Travelers taking off from the nation’s biggest airports aren’t facing longer security lines from federal spending cuts yet, but many of those arriving from overseas are.
A USA TODAY survey of airport officials and travelers at Atlanta, Chicago’s O’Hare, Los Angeles, Miami, New York’s JFK and Washington Dulles this week finds that lines at Transportation Security Administration checkpoints aren’t noticeably longer for most departing passengers a month after federal spending cuts were imposed.
However, customs lines for many people arriving on international flights are growing — prompting Los Angeles airport officials to hold passengers on planes for up to an hour at busy times before letting them into terminals.
“Those kinds of waits are unacceptable,” says Nancy Castles, spokeswoman at Los Angeles International Airport, where customs lines indoors could take an additional 90 minutes. “It’s annoying to passengers and unacceptable to us.”
Fliers in TSA lines haven’t suffered as much.
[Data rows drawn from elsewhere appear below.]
[MEAM (force field)] cubic titanium monocarbide, (001) surface plane, d_slab = 17.2 Å: surface energy = 2.97 J m-2 [measured: TiC (Fm-3m): mean surface energy 1.19 J/m² (polycrystal)]
[PET-OMAD-S (machine-learned potential)] ZnLi in Fd3̄m, (001) surface plane, d_slab = 5.9 Å: surface energy = 0.93 J m-2
[DFT-PBEsol] Hf₂N₂O in C2/m, (100) surface plane, d_slab = 4.4 Å: surface energy = 1.99 J m-2
[MACE-MPA-0 (machine-learned potential)] zinc-blende magnesium selenide, (110) surface plane, d_slab = 10.5 Å: surface energy = 0.46 J m-2
[PET-OMat-S (machine-learned potential)] Ti₂Si₃Ge in C2, (100) surface plane, d_slab = 8.5 Å: surface energy = 1.62 J m-2
[PET-OMAD-S (machine-learned potential)] gamma-titanium aluminide, (101) surface plane, d_slab = 13.9 Å: surface energy = 1.82 J m-2
[DFT-PBE] IrNbGe in Pnma, (010) surface plane, d_slab = 3.9 Å: surface energy = 1.82 J m-2
[DFT (LDA)] TiHf₃C₄ in R3̄m, (112̄0) surface plane, d_slab = 6.4 Å: surface energy = 3.90 J m-2
[vdW-DF] W2MoSi6 in C222, (001) surface, 6.6 Å film (remark: doubtful: it includes the strain energy of another functional's geometry): surface energy = 1.92 J m-2
[AM05] baddeleyite-type TaNO, (001) surface plane, d_slab = 5.1 Å (remark: doubtful: it includes the strain energy of another functional's geometry): surface energy = 1.68 J m-2
[PBE+D3(BJ)] gallium(III) phosphide, (110) surface plane, d_slab = 7.7 Å: surface energy = 1.00 J m-2 [measured: surface energy 1.5 J/m² (single crystal, (110) face, indentation bend fracture)]
[DFT (LDA)] platinum digermanide in Pnnm, (010) surface plane, d_slab = 15.5 Å (remark: doubtful: it includes the strain energy of another functional's geometry): surface energy = 1.37 J m-2
[EAM (force field)] L12-ordered CuAu₃, (111) surface plane, d_slab = 4.6 Å: surface energy = 1.28 J m-2
[DFT-PBE] nickel monosilicide in Pmmn, (001) surface plane, d_slab = 14.0 Å (remark: doubtful: it includes the strain energy of another functional's geometry): surface energy = 1.85 J m-2
[DFT (LDA)] VHfSi₄ in Amm2, (010) surface plane, d_slab = 7.1 Å (remark: doubtful: it includes the strain energy of another functional's geometry): surface energy = 1.97 J m-2
[PET-MAD-S 1.6 (machine-learned potential)] Zr2Si in I4/mcm, (101) surface, 10.3 Å film: surface energy = 2.03 J m-2
[PET-OMAD-S (machine-learned potential)] TaHfB₂ in P4/mmm, (110) surface plane, d_slab = 7.0 Å: surface energy = 2.12 J m-2
[r²SCAN+rVV10] W₂TaCN₂ in Amm2, (010) surface plane, d_slab = 4.4 Å (remark: doubtful: it includes the strain energy of another functional's geometry): surface energy = 3.32 J m-2
[WC] Zr in Fm-3m, (001) surface, 11.2 Å film (remark: doubtful: it includes the strain energy of another functional's geometry): surface energy = 1.56 J m-2 [measured: Zr (α (hcp), P63/mmc): mean surface energy 1.9 J/m²]
[MACE-MPA-0 (machine-learned potential)] LiCl in P63mc, (10-10) surface, 13.6 Å film: surface energy = 0.20 J m-2
[r²SCAN+D3(BJ)-ATM] niobium mononitride in I4₁md, (110) surface plane, d_slab = 17.5 Å: surface energy = 3.23 J m-2
[MACE-MPA-0 (machine-learned potential)] HgSe in P3221, (10-10) surface, 4.9 Å film: surface energy = 0.33 J m-2
[DFT-PBEsol] CoNi4Al5 in P4/mmm, (110) surface, 6.0 Å film: surface energy = 1.92 J m-2
[SevenNet-0 (machine-learned potential)] cerium monotelluride in Fm3̄m, (001) surface plane, d_slab = 6.2 Å: surface energy = 0.31 J m-2
[PET-MAD-S 1.6 (machine-learned potential)] Ga6AsP2Sb3 in P31m, (10-10) surface, 12.5 Å film: surface energy = 0.46 J m-2
[DFT (LDA)] θ-aluminum oxide, (001) surface plane, d_slab = 10.9 Å: surface energy = 1.89 J m-2 [measured: Al2O3 (phase not stated): mean surface energy 0.905 J/m² (polycrystal)]
[DFT-r2SCAN] chalcopyrite Ga₂PAs, (110) surface plane, d_slab = 17.7 Å (remark: doubtful: it includes the strain energy of another functional's geometry): surface energy = 0.83 J m-2
[r²SCAN+D3(BJ)] Li₂ClF in P4/mmm, (110) surface plane, d_slab = 16.5 Å: surface energy = -0.10 J m-2
[PET-OMAD-S (machine-learned potential)] YSc2InN4 in I-4m2, (100) surface, 6.9 Å film: surface energy = 1.06 J m-2
[PBEsol+U] rutile titania, (110) surface plane, d_slab = 6.5 Å (remark: doubtful: it includes the strain energy of another functional's geometry): surface energy = 0.70 J m-2 [measured: TiO2 (rutile, P42/mnm): mean surface energy 2.2 J/m² (calorimetry)]
[revTPSS] Pb₅S₄Se in C2/m, (100) surface plane, d_slab = 12.3 Å (remark: doubtful: it includes the strain energy of another functional's geometry): surface energy = 0.45 J m-2
[DFT-PBE] SnCu₂Ag in P2₁/m, (010) surface plane, d_slab = 9.0 Å: surface energy = 0.69 J m-2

GeAsTe3 in R-3, no. 148 by DFT-HSE06 → net magnetic moment 0.00 μB per atom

Computed values

compound, symmetry, functional, compression modulus [GPa]
monoclinic AlVW2O8, "P2/c, no. 13", r²SCAN+U, 230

Simulation summary

A neutral Cl monovacancy (V_{Cl}) (2-fold site) in a sheet of ZnLiCl3 (40-atom cell) was studied in HSE06 hybrid DFT, where its calculated widest gap near the Fermi level equals 2.338 eV, its calculated gap between filled and empty levels equals 1.730 eV, its net spin moment of the cell equals 1 μB and its largest spin moment on one atom equals 0.106 μB. Se substituting for Br in Cs2PbGeBr6 (Fm-3m) (4.17% Se) was studied in HSE06 hybrid DFT, where its calculated widest gap near the Fermi level equals 1.479 eV and its calculated gap between filled and empty levels equals 0.000 eV. When TaNO (P21/c) is measured, the band gap is 2.5 eV. Within DD-RSH-CAM, beta-TaNO (P2_1/c, no. 14) is found to have a calculated widest gap near the Fermi level of 3.471 eV and a calculated gap between filled and empty levels of 3.471 eV. Neutral Mn on the Br site (Mn_{Br}) in MnK4Br6 (R-3c, no. 167) (44-atom cell) was studied in PBE0 (remark: doubtful), where its calculated widest gap near the Fermi level equals 2.051 eV. Ga2InTeSe2 (P3m1, no. 156) was studied in r2SCAN+D3(BJ), where its calculated widest gap near the Fermi level equals 0.556 eV and its calculated gap between filled and empty levels equals 0.556 eV. Ge incorporated on the As sublattice (Ge_{As}) in Ag2Ba2AsSb (P-6m2, no. 187) (1 in 4) was studied in HSE06 hybrid DFT, where its calculated widest gap near the Fermi level equals 0.399 eV and its calculated gap between filled and empty levels equals 0.000 eV. Experimentally, Ag5SbS4 (Cmc21) has a band gap of 1.62 eV (stephanite, powder, diffuse reflectance spectroscopy). Within HSE06 hybrid DFT, stephanite (Ag5SbS4) is found to have a calculated widest gap near the Fermi level of 1.557 eV and a calculated gap between filled and empty levels of 1.557 eV. Within evGW@r2SCAN, Ag incorporated on the Cu sublattice (Ag_{Cu}) in GaInCu2S4 (I-42m, no. 121) (25% Ag) is found to have a calculated widest gap near the Fermi level of 0.909 eV and a calculated gap between filled and empty levels of 0.909 eV. Measurements on undoped TeO2 (α, P41212) find an optical gap of 3.75 eV. Within HSE06 hybrid DFT, Ni incorporated on the Te sublattice (Ni_{Te}) in tellurium dioxide (TeO2) (P2_12_12_1, no. 19) (25% Ni) is found to have a calculated widest gap near the Fermi level of 2.167 eV, a calculated gap between filled and empty levels of 2.167 eV, a net spin moment of the cell of 2 μB and a largest spin moment on one atom of 1.727 μB. Within HSE06 hybrid DFT, a neutral O monovacancy (V_{O}) in CoCNO2H5Cl2 (C2/c, no. 15) (48-atom cell) (remark: doubtful) is found to have a calculated widest gap near the Fermi level of 3.580 eV and a calculated gap between filled and empty levels of 3.580 eV. As measured, undoped SrHfO3 (cubic perovskite, Pm-3m) has a band gap of 6.1 eV. Within DFT-LDA, Ir incorporated on the Hf sublattice (Ir_{Hf}) in tetragonal strontium hafnate (1 in 8) is found to have a calculated widest gap near the Fermi level of 2.188 eV and a calculated gap between filled and empty levels of 0.000 eV. Ba incorporated on the La sublattice (Ba_{La}) in Ti2LaKO6 (Imm2, no. 44) (1 in 4) was studied in HSE06 hybrid DFT (remark: doubtful: the cells may be in different spin or electronic states, so their differences needn't come from the stated change), where its calculated widest gap near the Fermi level equals 3.251 eV. Within r2SCAN meta-GGA, Br incorporated on the Se sublattice (Br_{Se}) (site 2 of 2) in MnCa5Se6 (C2/m, no. 12) (1 in 18) (remark: doubtful: the moment doesn't fit the electron count, so bands are partly filled on this k-mesh) is found to have a calculated widest gap near the Fermi level of 2.024 eV and a calculated gap between filled and empty levels of 0.000 eV. A neutral Xe interstitial in MgIn2SnO6 (R3) (40-atom cell) was studied in GW (G0W0 from r2SCAN), where its calculated widest gap near the Fermi level equals 3.013 eV and its calculated gap between filled and empty levels equals 3.013 eV. H incorporated on the O sublattice (H_{O}) in AgNCO (P2_1/m, no. 11) (1 in 8) was studied in rVV10, where its calculated widest gap near the Fermi level equals 2.363 eV and its calculated gap between filled and empty levels equals 0.254 eV. YBaSe2F (P4/mmm, no. 123) was studied in DFT-LDA, where its calculated widest gap near the Fermi level equals 1.434 eV and its calculated gap between filled and empty levels equals 1.434 eV. Within HSE06 hybrid DFT, a neutral Se vacancy (5-fold site) in CaLa2Se4 (P2/m) (28-atom cell) (remark: doubtful: the moment doesn't fit the electron count, so bands are partly filled on this k-mesh) is found to have a calculated widest gap near the Fermi level of 0.898 eV, a calculated gap between filled and empty levels of 0.000 eV, a net spin moment of the cell of 1 μB and a largest spin moment on one atom of 0.094 μB. Neutral Ir on the Ru site (Ir_{Ru}) in IrRuTaMg (F-43m, no. 216) (32-atom cell) was studied in HSE06 hybrid DFT, where its calculated widest gap near the Fermi level equals 0.323 eV and its calculated gap between filled and empty levels equals 0.000 eV. Within r2SCAN+D3(BJ)-ATM+SOC, kesterite-type ZnCu2GeTe4 is found to have a calculated widest gap near the Fermi level of 0.298 eV and a calculated gap between filled and empty levels of 0.000 eV. W2SeTe3 (P-6m2, no. 187) was studied in HSE06 hybrid DFT, where its calculated widest gap near the Fermi level equals 0.491 eV and its calculated gap between filled and empty levels equals 0.491 eV. Au substituting for Hg (site 2 of 2) in CuHg2AlS4 (I-4) (1 in 10) was studied in HLE16, where its calculated widest gap near the Fermi level equals 1.274 eV and its calculated gap between filled and empty levels equals 0.000 eV. Within HSE06 hybrid DFT, Re incorporated on the Sr sublattice (Re_{Sr}) (6-fold site) in tristrontium silicate (Sr3SiO5) (P4/ncc, no. 130) (1 in 12) is found to have a calculated widest gap near the Fermi level of 2.616 eV, a calculated gap between filled and empty levels of 2.616 eV and a net spin moment of the cell of 5 μB. Within HSE06 hybrid DFT, neutral interstitial O (O_{i}) in Na3Ba3SbBi2 (P31m, no. 157) (27-atom cell) is found to have a calculated widest gap near the Fermi level of 1.086 eV and a calculated gap between filled and empty levels of 1.086 eV. Experiment gives undoped LaVO4 (monoclinic monazite, P21/c) a band gap of 3.5 eV (powder). Within HISS, Sc incorporated on the La sublattice (Sc_{La}) in monoclinic lanthanum vanadate (1 in 4) is found to have a calculated widest gap near the Fermi level of 5.463 eV and a calculated gap between filled and empty levels of 5.463 eV. S incorporated on the P sublattice (S_{P}) (site 4 of 4) in Al6P4AsSb (Pm, no. 6) (1 in 16) was studied in r2SCAN meta-GGA, where its calculated widest gap near the Fermi level equals 0.841 eV and its calculated gap between filled and empty levels equals 0.000 eV. Measurements on ZrSSe (P-3m1) find a band gap of 1.46 eV (single crystal, n-type, approximate). ZrSSe (P3m1, no. 156) was studied in GW (G0W0 from r2SCAN), where its calculated widest gap near the Fermi level equals 1.036 eV and its calculated gap between filled and empty levels equals 1.036 eV. ThRu4P12 (Im-3) was studied in r2SCAN meta-GGA, where its calculated widest gap near the Fermi level equals 0.216 eV and its calculated gap between filled and empty levels equals 0.216 eV. When SrSnO3 (orthorhombic, Pnma) is measured, the optical gap is 3.88 eV (powder, UV-Vis reflectance). SrSnO3 (Imma) was studied in HSE06 hybrid DFT, where its calculated widest gap near the Fermi level equals 3.472 eV and its calculated gap between filled and empty levels equals 3.472 eV. Experimentally, undoped MgSe (zincblende, F-43m) has a band gap of 4.0 eV. Si substituting for Se in rock-salt MgSe (Fm-3m) (1 in 27) was studied in DFT (PBEsol), where its calculated widest gap near the Fermi level equals 0.486 eV and its calculated gap between filled and empty levels equals 0.000 eV. When undoped SnS2 (CdI2 type, berndtite, P-3m1) is measured, the band gap is 2.2 eV. Rhenium on the tin site in SnS2 (I4_1/amd, tetragonal) (1 in 8) was studied in HSEsol, where its calculated widest gap near the Fermi level equals 1.043 eV, its calculated gap between filled and empty levels equals 1.043 eV, its net spin moment of the cell equals 3 μB and its largest spin moment on one atom equals 1.885 μB. Hg substituting for Ag in YAgS2 (P2/m) (1 in 8) was studied in r2SCAN meta-GGA, where its calculated widest gap near the Fermi level equals 0.904 eV and its calculated gap between filled and empty levels equals 0.000 eV. SrSbAsO6 (P312, no. 149) was studied in HSE06 hybrid DFT, where its calculated widest gap near the Fermi level equals 5.052 eV and its calculated gap between filled and empty levels equals 5.052 eV.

At the world’s busiest airport in Atlanta, general manager Louis Miller says waits at TSA checkpoints continue to average about 10-20 minutes, which is normal.
Basketball fans flying out of Atlanta after this weekend’s NCAA Final Four men’s tournament shouldn’t face delays, he says, because the TSA has bolstered staffing. “They have overtime people they need to get it done, so they don’t anticipate a major problem,” Miller says.